Security scanners alone, like any other single security measure, cannot guarantee 100% aviation security. But an increasing number of Member States do want to use them to reinforce security and detection capacity.
On privacy and fundamental rights
There are important privacy and fundamental rights issues which need to be taken into account in the use of security scanners. The reality is that technology has moved on greatly in recent years and this is significant, particularly when it comes to fundamental rights issues and privacy. Today, for example, software exists which does not produce a real body image but only a stick figure. Software exists to allow for remote viewing; to ensure that images are not stored, copied, retrieved and unauthorised access is prevented; and to ensure that any image analysed by a human reviewer is not linked to the identity of a screened person and kept 100% anonymous.
Again, the modalities for the operations of scanners would need to be set out in binding rules.
There are important health considerations which need to be respected with regard to security scanners.
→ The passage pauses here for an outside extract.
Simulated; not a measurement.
{"formula": "La3SbO7", "space_group": "P-1", "property": "electric field gradients and quadrupole couplings", "method": {"name": "r²SCAN", "program": "dft", "known_error": "In our tests on 74 crystals, 83 quadrupole couplings of various elements lay typically 10% from the measured ones, and within 25% four times in five, though small ones can be far off."}, "notes": ["The gradients are for atoms at rest. Vzz is the tensor's principal value of largest size. A coupling is the size of eQVzz/h, for the isotope's tabulated quadrupole moment Q (Stone, IAEA, INDC(NDS)-0833, 2021). A site's number counts its element's sites in the structure's order.", "Spin–orbit coupling is left out, which can move the gradients at and beside Sb. In our tests it moved some heavy elements' by next to nothing, and Bi's in Bi₂Se₃ by over half.", "The remaining notes are on the crystal's structure and ground state.", "The gap in r²SCAN is typically 20 to 30% too narrow, by our tests."], "caution": "Some of these results are doubtful; see the notes after them.", "values": {"sites": {"La1": {"Vzz_1e21_V_per_m2": 13.5, "asymmetry": 0.46, "isotope": "139La", "quadrupole_coupling_size_MHz": 67.3, "highest_NQR_line_MHz": 14.1}, "La2": {"Vzz_1e21_V_per_m2": 11.4, "asymmetry": 0.82, "isotope": "139La", "quadrupole_coupling_size_MHz": 56.7, "highest_NQR_line_MHz": 11.3}, "La3": {"Vzz_1e21_V_per_m2": -15.6, "asymmetry": 0.63, "isotope": "139La", "quadrupole_coupling_size_MHz": 77.6, "highest_NQR_line_MHz": 15.9}, "Sb1": {"Vzz_1e21_V_per_m2": 13.4, "asymmetry": 0.35, "Vzz_axis": "along c", "isotope": "121Sb", "quadrupole_coupling_size_MHz": 176, "highest_NQR_line_MHz": 51.7}, "Sb2": {"Vzz_1e21_V_per_m2": -10.6, "asymmetry": 1.0, "isotope": "121Sb", "quadrupole_coupling_size_MHz": 139, "highest_NQR_line_MHz": 36.9}, "O1": {"Vzz_1e21_V_per_m2": 8.19, "asymmetry": 0.12, "isotope": "17O", "quadrupole_coupling_size_MHz": 5.07, "highest_NQR_line_MHz": 1.52}, "O2": {"Vzz_1e21_V_per_m2": 8.31, "asymmetry": 0.1, "isotope": "17O", "quadrupole_coupling_size_MHz": 5.14, "highest_NQR_line_MHz": 1.54}, "O3": {"Vzz_1e21_V_per_m2": 9.75, "asymmetry": 0.64, "isotope": "17O", "quadrupole_coupling_size_MHz": 6.03, "highest_NQR_line_MHz": 1.69}, "O4": {"Vzz_1e21_V_per_m2": 8.48, "asymmetry": 0.18, "isotope": "17O", "quadrupole_coupling_size_MHz": 5.25, "highest_NQR_line_MHz": 1.57}, "O5": {"Vzz_1e21_V_per_m2": 8.17, "asymmetry": 0.15, "isotope": "17O", "quadrupole_coupling_size_MHz": 5.06, "highest_NQR_line_MHz": 1.51}, "O6": {"Vzz_1e21_V_per_m2": -1.48, "asymmetry": 0.8, "isotope": "17O", "quadrupole_coupling_size_MHz": 0.918, "highest_NQR_line_MHz": 0.251}, "O7": {"Vzz_1e21_V_per_m2": -1.76, "asymmetry": 0.24, "isotope": "17O", "quadrupole_coupling_size_MHz": 1.09, "highest_NQR_line_MHz": 0.323}}}, "structure": {"cell": {"a": 6.716, "b": 6.735, "c": 7.866, "alpha": 73.1, "beta": 89.93, "gamma": 82.54}, "sites": [["La", "2i", 0.2527, 0.484, 0.3815], ["La", "2i", 0.2583, 0.4741, 0.8801], ["La", "2i", 0.4622, 0.9958, 0.2522], ["Sb", "1a", 0, 0, 0], ["Sb", "1b", 0, 0, 0.5], ["O", "2i", 0.0738, 0.6861, 0.602], ["O", "2i", 0.0756, 0.6904, 0.0525], ["O", "2i", 0.0799, 0.9506, 0.263], ["O", "2i", 0.2775, 0.0616, 0.5136], ["O", "2i", 0.2793, 0.0614, 0.9566], ["O", "2i", 0.4346, 0.3594, 0.1646], ["O", "2i", 0.4469, 0.3659, 0.6551]], "relaxed_in": "r²SCAN", "starting_structure": "a guess, made by putting other elements into another crystal's structure, and relaxing or resizing it with learned potentials"}, "ground_state": {"method": "r²SCAN", "program": "dft", "energy_above_hull_meV_per_atom": 16, "magnetic_order": "none"}, "notes_on_the_results": {"notes": ["By Löwdin's projections, Sb1's p orbital along the axis of Vzz holds 0.58 electrons, and the two across it 0.59 each on average; Sb2's p orbital along the axis of Vzz holds 0.59 electrons, and the two across it 0.59 each on average. These counts move charge from anions to cations, so they compare only between sites with like neighbours, and to about 0.03 electron. In our tests an imbalance of under 0.2 electron followed the gradient poorly.", "Where the asymmetry is near 1, Vzz's sign and axis say little.", "The remaining notes are on the crystal's structure and ground state.", "The crystal lies 16 meV per atom above another structure of this formula, one from the Materials Project in space group Cmcm."]}, "run_times": {"this_property": ["r²SCAN single point with electric field gradients (22 atoms, 120 k-points): 14 s on 16 vCPUs (AMD EPYC).", "r²SCAN single point (22 atoms, 120 k-points): 22 s on 16 vCPUs (AMD EPYC).", "Together these used 9.6 vCPU-minutes."]}}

There are different types of scanners which require different limits and procedures — from scanners using thermal radiation (effectively natural body heat) and scanners using millimetre wave technology (used in microwaves and mobile phones) where EU thresholds are already widely applied to low X-ray technology where strict application of Euratom principles and limits are needed with operational procedures to meet health protection standards. Above certain limits X-ray scanners are not suitable for this kind of systematic screening and are simply not permitted for use in aviation security under EU law.
Finally, it is for each Member State to choose to decide if they authorise security scanners in national airports and which type of security scanners.
As part of any EU proposal, the different operational requirements and procedures needed for different types of scanner would be fixed.
Will people have opt outs if they don't want to be scanned? Will I have a choice if I am screened or not?
We are not there yet. A decision has not yet been taken to go ahead with EU-wide rules and operating procedures to cover the use of scanners. As a general rule, passengers are not allowed to opt in or out of security measures at EU airports.
However, if a decision is taken to go ahead with an EU-wide framework for security scanners, then the need for special protection, for example for pregnant women, or any more general considerations with regard to optional use, would be considered at that stage and examined in detail as part of an impact assessment, before any proposal was made.
What happens next?
This report aims to shed light on the key issues and form the basis for an informed discussion on the way forwards. If the political will for a European solution is not there, then the issues will continue to be regulated at national level with different national provisions — i.e. the status quo will continue.